====== Extract provided

Source code for pyart.aux_io.odim_h5

"""
Routines for reading ODIM_H5 files.

"""

import datetime

import numpy as np
try:
    import h5py
    _H5PY_AVAILABLE = True
except ImportError:
    _H5PY_AVAILABLE = False

from ..config import FileMetadata, get_fillvalue
from ..io.common import make_time_unit_str, _test_arguments
from ..core.radar import Radar
from ..exceptions import MissingOptionalDependency


ODIM_H5_FIELD_NAMES = {
    'TH': 'total_power_horizontal',        # uncorrected reflectivity, horizontal
    'TV': 'total_power_vertical',        # uncorrected reflectivity, vertical
    'DBZH': 'reflectivity_horizontal',     # corrected reflectivity, horizontal
    'DBZV': 'reflectivity_vertical',     # corrected reflectivity, vertical
    'ZDR': 'differential_reflectivity',     # differential reflectivity
    'RHOHV': 'cross_correlation_ratio',
    'LDR': 'linear_polarization_ratio',
    'PHIDP': 'differential_phase',
    'KDP': 'specific_differential_phase',
    'SQI': 'normalized_coherent_power',
    'SNR': 'signal_to_noise_ratio',
    'VRAD': 'velocity',  # radial velocity, marked for deprecation in ODIM HDF5 2.2
    'VRADH': 'velocity_horizontal',  # radial velocity, horizontal polarisation
    'VRADV': 'velocity_vertical',  # radial velocity, vertical polarisation
    'WRAD': 'spectrum_width',
    'QIND': 'quality_index',
}


[docs]def read_odim_h5(filename, field_names=None, additional_metadata=None,
                 file_field_names=False, exclude_fields=None,
                 include_fields=None, include_datasets=None,
                 exclude_datasets=None, **kwargs):
    """
    Read a ODIM_H5 file.

    Parameters
    ----------
    filename : str
        Name of the ODIM_H5 file to read.
    field_names : dict, optional
        Dictionary mapping ODIM_H5 field names to radar field names. If a
        data type found in the file does not appear in this dictionary or has
        a value of None it will not be placed in the radar.fields dictionary.
        A value of None, the default, will use the mapping defined in the
        Py-ART configuration file.
    additional_metadata : dict of dicts, optional
        Dictionary of dictionaries to retrieve metadata from during this read.

============

The task.
Please answer these from the source code for pyart.aux_io.odim_h5:
1. What value does _H5PY_AVAILABLE get when importing h5py raises an ImportError?
2. Which field name is 'SQI' mapped to in ODIM_H5_FIELD_NAMES?
3. According to the parameter list of read_odim_h5, what type is filename?

====== Stored data

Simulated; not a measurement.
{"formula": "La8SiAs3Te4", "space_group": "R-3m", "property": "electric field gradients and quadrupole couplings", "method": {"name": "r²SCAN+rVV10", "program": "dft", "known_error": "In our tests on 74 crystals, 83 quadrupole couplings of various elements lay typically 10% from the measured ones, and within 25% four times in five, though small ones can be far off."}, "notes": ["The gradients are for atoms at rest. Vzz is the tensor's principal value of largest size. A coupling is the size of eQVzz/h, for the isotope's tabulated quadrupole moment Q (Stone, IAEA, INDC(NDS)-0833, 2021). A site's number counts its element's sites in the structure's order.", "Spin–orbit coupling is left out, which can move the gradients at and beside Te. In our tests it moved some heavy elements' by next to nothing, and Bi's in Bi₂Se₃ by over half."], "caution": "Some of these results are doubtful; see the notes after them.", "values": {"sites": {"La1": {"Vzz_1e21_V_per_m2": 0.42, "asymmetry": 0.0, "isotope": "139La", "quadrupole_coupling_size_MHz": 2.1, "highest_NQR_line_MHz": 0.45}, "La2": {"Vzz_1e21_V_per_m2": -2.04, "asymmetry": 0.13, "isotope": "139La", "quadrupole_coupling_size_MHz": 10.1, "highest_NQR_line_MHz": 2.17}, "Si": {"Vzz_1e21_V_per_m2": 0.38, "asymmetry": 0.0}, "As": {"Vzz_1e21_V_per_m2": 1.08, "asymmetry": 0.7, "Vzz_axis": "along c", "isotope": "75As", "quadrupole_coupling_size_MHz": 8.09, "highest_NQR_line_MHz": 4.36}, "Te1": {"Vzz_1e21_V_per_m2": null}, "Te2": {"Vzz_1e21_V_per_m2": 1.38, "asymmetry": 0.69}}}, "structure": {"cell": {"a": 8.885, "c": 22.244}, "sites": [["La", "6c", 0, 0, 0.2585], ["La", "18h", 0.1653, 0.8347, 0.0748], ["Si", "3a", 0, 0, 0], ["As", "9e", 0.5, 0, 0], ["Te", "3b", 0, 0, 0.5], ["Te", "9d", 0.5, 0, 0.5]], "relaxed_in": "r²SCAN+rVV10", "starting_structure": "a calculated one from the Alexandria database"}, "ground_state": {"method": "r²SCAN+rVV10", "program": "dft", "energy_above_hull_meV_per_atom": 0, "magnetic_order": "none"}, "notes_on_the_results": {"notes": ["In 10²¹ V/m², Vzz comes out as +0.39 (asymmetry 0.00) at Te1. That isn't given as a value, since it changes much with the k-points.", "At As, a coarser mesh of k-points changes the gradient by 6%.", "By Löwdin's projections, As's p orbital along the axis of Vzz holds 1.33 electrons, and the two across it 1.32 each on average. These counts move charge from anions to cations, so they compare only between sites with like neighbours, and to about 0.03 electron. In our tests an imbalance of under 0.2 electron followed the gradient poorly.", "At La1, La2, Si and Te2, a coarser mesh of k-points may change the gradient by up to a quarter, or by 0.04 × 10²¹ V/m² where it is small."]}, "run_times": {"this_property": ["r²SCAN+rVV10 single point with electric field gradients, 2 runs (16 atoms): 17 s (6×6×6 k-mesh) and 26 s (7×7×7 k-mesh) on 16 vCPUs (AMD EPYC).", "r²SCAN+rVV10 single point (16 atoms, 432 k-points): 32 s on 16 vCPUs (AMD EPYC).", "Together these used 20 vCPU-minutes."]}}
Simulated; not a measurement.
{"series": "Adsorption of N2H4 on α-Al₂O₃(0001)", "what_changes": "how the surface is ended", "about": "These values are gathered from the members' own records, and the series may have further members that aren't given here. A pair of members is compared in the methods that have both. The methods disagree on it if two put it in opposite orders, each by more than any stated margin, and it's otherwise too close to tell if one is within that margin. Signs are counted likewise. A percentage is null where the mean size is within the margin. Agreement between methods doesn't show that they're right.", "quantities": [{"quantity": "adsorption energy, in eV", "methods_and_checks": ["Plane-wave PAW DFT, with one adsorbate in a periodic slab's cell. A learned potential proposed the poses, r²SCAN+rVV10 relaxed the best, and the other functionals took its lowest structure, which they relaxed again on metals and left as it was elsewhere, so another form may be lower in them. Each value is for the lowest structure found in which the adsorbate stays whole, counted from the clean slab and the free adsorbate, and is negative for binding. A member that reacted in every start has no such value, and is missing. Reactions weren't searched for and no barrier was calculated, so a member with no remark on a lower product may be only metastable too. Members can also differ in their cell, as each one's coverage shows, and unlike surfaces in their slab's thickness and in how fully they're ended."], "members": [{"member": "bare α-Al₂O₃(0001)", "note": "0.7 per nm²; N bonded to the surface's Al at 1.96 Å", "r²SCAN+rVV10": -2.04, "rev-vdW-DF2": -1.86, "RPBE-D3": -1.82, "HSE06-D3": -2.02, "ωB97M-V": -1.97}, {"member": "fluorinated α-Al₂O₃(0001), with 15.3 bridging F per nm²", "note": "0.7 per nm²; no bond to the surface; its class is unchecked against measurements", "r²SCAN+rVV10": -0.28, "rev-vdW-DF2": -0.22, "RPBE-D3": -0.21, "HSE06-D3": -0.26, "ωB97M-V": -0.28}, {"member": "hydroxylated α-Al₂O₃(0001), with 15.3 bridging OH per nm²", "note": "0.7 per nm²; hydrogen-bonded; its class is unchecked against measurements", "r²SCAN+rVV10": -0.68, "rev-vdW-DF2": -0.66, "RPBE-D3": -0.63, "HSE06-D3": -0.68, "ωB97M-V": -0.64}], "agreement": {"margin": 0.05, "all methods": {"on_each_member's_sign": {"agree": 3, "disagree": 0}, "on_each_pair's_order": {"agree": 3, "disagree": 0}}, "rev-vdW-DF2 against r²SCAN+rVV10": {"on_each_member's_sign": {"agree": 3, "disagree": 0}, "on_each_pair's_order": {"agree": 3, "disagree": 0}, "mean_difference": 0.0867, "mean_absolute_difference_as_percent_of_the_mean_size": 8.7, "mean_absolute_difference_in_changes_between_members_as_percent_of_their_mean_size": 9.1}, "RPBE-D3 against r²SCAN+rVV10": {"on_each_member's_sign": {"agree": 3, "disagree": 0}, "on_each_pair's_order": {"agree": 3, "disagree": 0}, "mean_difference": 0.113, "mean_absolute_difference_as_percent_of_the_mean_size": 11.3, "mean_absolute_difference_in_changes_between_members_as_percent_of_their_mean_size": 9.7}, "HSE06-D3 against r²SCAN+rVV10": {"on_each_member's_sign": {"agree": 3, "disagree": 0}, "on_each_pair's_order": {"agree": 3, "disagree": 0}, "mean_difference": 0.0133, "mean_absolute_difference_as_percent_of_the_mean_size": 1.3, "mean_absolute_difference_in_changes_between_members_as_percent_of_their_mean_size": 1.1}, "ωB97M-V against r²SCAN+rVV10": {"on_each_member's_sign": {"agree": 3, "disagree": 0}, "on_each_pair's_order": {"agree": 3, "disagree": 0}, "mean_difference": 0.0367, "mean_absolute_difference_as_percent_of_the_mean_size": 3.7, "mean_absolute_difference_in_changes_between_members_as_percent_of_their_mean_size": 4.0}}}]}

============

Task output.
1. False
2. 'normalized_coherent_power'
3. str